So, is it possible that the precious unique human ability of imagination, is about to be replaced by an AI “machine” able to interpret what it cannot directly “see”? When we “see” something we are applying all the learned experience from birth to interpret what it is, and where it is, in space and time. An almost unique human ability is to be able to “see” something in our mind’s “eye”, in other words, imagine. This ability to imagine is what enables our creativity.

Machine learned capabilities

For a machine to be able to learn to imaginatively create, currently it will need prompting: asked questions; instructed; by an external, currently human, resource. However, as with current well-developed machine learning AI technology, even the ability to “prompt” will become a machine learned capability. But always with limitations because however large the language model resource being applied, there will always be nooks and crannies of absorbed information that have not been discovered. An addition, although reducing, flaw in the AI language model is that it “hallucinates” and produces illogical output. Although that is not necessarily the prerogative of the machine, and may even be an aspect of creativity – “where did that idea come from?” However, regardless of the effectiveness of the output, AI is not able to evaluate the human moral or ethical aspect of the AI developed idea.

So, there is hope that the truly creative mind will always have a role to play in the development of ideas that will power our future. But it does mean that those who regularly design by repeating existing, past solutions, will certainly be at risk of being replaced by an AI algorithm. And it will not be long before the AI machine that replaces the designer will be a less threatening humanoid robot able to interact with the team with simulated emotional and experiential responses rather than a black box. It is sobering to think that at this stage designers will not be replaced by these humanoid robots quite so soon only because they cost too much.

To make sure that the creative thinker and designer remains essential to our progress the skills required always need to be ahead of the capabilities of AI. To do this the designer will need to harness, and then exceed all the limited capabilities that AI is able to offer. Fortunately, even into the future AI will never have the sense of purpose of humans, common sense, or the ability to achieve perceptual tasks. It may be capable of using the brute force of scale to create amazing images but will not understand the content of the image.

The reality threshold

In the defence of human creativity always being necessary, however well-developed machine learning becomes, it will never be capable of replacing critical thinking; analysing and making reliable decisions based on evidence and logic. The machine is unable to make causal links in the input data in the same way as the human brain because correlation does not always imply causation, which in turn may reduce capacity for precise prediction by AI when causality is critical to the design decision. The brain will distinguish between perceived and imagined mental images by checking whether they cross a “reality threshold”.

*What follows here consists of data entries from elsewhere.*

{"formula": "N4 Sn3", "sg": "No. 159", "xc": "RPBE", "remark": "doubtful", "m_h* (harmonic average over directions) [m0]": 1.489}
{"formula": "monoclinic HfO2", "sg": "P21/c", "case": "-1.5% biaxial strain in the (001) plane", "xc": "PBEsol", "remark": "doubtful", "m_h* (harmonic average over directions) [m0]": 3.041}
{"formula": "ordered ScIn0.5Ga0.5O3", "sg": "No. 146", "case": "+3% uniaxial strain along [1-100], other dimensions held", "xc": "LDA", "remark": "doubtful", "m_h* (harmonic average over directions) [m0]": 1.907}
{"formula": "CaSO4", "sg": "Pmn21", "xc": "PBE", "remark": "doubtful", "m_h* (harmonic average over directions) [m0]": 3.572}
{"formula": "K6 O7 Si2", "sg": "No. 14", "case": "+0.8% uniaxial strain along [010]", "xc": "PBEsol", "remark": "doubtful", "m_h* (harmonic average over directions) [m0]": 7.506}
{"formula": "ordered Hf0.25Zr0.75O2", "sg": "No. 21", "xc": "mBJ", "remark": "doubtful", "m_h* (harmonic average over directions) [m0]": 2.741}
{"formula": "ordered Ga0.5Al0.5N", "sg": "No. 160", "xc": "AM05", "m_h* (harmonic average over directions) [m0]": 0.496}
{"formula": "Ga2AlSbAs2", "sg": "Cm", "case": "+1% biaxial strain in the (001) plane", "xc": "SCAN", "m_h* (harmonic average over directions) [m0]": 0.114}
{"formula": "Hf1 O9 Pb3 Zr2", "sg": "No. 38", "xc": "PBE", "m_h* (harmonic average over directions) [m0]": 0.616}
{"formula": "Al1 Hf1 La1 O6 Pb1", "sg": "No. 216", "xc": "PBE", "m_h* (harmonic average over directions) [m0]": 0.911}
{"formula": "KAuS5", "sg": "Ibam", "xc": "PBEsol", "remark": "doubtful: the differences between the cells may be largely numerical noise or rounding", "m_h* (harmonic average over directions) [m0]": 1.662}
{"formula": "ordered AlP0.5As0.5", "sg": "No. 216", "xc": "r²SCAN", "m_h* (harmonic average over directions) [m0]": 0.307, "polycrystalline shear modulus in the Voigt-Reuss-Hill approximation [GPa]": 48.26, "polycrystalline Young's modulus (Hill) [GPa]": 121.2, "maximum phonon frequency at Γ (simulation cell) [1/cm]": 418.9, "energy relative to the R3m ordering [meV/atom]": -0.011}
{"formula": "wurtzite CdTe", "case": "+3% biaxial strain in the (0001) plane", "xc": "revPBE", "m_h* (harmonic average over directions) [m0]": 0.145, "strain energy E_s [meV/atom]": 12.32, "mean in-plane stress σ_∥ (positive = tensile) [GPa]": 1.701, "experiment": "unstrained CdTe (F-43m): hole mass 0.72 m_e"}
{"formula": "As1 B3 P2", "sg": "No. 8", "xc": "PBEsol", "m_h* (harmonic average over directions) [m0]": 0.338}
{"formula": "Ba3 O9 Sn2 Ti1", "sg": "No. 123", "case": "+1.6% biaxial strain in the (100) plane, other dimensions held", "xc": "r²SCAN", "m_h* (harmonic average over directions) [m0]": 1.808, "strain energy E_s [meV/atom]": 7.558, "mean in-plane stress σ_∥ (positive = tensile) [GPa]": 5.757}
{"formula": "Al2TeSe", "sg": "R3m", "xc": "LDA", "m_h* (harmonic average over directions) [m0]": 0.306, "polycrystalline shear modulus in the Voigt-Reuss-Hill approximation [GPa]": 16.78, "polycrystalline Young's modulus (Hill) [GPa]": 42.16, "elastic modulus C11 [GPa]": 86.94, "elastic modulus C12 [GPa]": 22.45}
{"formula": "Rb5AgSe3", "sg": "P-62m", "xc": "r²SCAN+D3(BJ)", "remark": "doubtful", "m_h* (harmonic average over directions) [m0]": 2.678}
{"formula": "Ge3Si3N8", "sg": "R-3m", "case": "+0.5% biaxial strain in the (0001) plane", "xc": "PBE+D3(BJ)", "m_h* (harmonic average over directions) [m0]": 0.853, "strain energy E_s [meV/atom]": 0.889, "mean in-plane stress σ_∥ (positive = tensile) [GPa]": 3.300}
{"formula": "ordered InTe0.5Se0.5", "sg": "No. 160", "xc": "r²SCAN", "m_h* (harmonic average over directions) [m0]": 0.133}
{"formula": "Br3 Cs2 I3 Se1", "sg": "No. 160", "xc": "PBEsol", "m_h* (harmonic average over directions) [m0]": 1.001}
{"formula": "As2 O5 Si1", "sg": "No. 36", "xc": "LDA", "m_h* (harmonic average over directions) [m0]": 1.354}
{"formula": "Ba2 Ca1 O9 Ti3", "sg": "No. 164", "case": "on the lattice of Ba2SrTi3O9", "xc": "LDA+U", "remark": "doubtful", "m_h* (harmonic average over directions) [m0]": 1.148}
{"formula": "Ba1 Li1 P1", "sg": "No. 189", "xc": "PBE+D3(BJ)", "m_h* (harmonic average over directions) [m0]": 0.280, "polycrystalline shear modulus in the Voigt-Reuss-Hill approximation [GPa]": 18.37, "polycrystalline Young's modulus (Hill) [GPa]": 47.80, "elastic modulus C11 [GPa]": 50.22, "elastic modulus C12 [GPa]": 32.68}
{"formula": "Hg1 Pb4 S5", "sg": "No. 119", "xc": "LDA", "m_h* (harmonic average over directions) [m0]": 0.631}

Human creativity thrives on empathy, collaboration and shared experiences. The continual development of these attributes together with the ability for critical thinking; all things that machines cannot replicate; are essential for the professional development of the consultant. Human creativity thrives on empathy, collaboration and shared experiences, and by ensuring that this connection between the consultant and client is always maintained, there will be little room for AI to add to the end result other than to crunch the data. Understanding the Human Experience (UX) will always be an essential competency for the foodservice consultant.

Tim Smallwood

(No AI algorithm was used or harmed in the development of these thoughts.)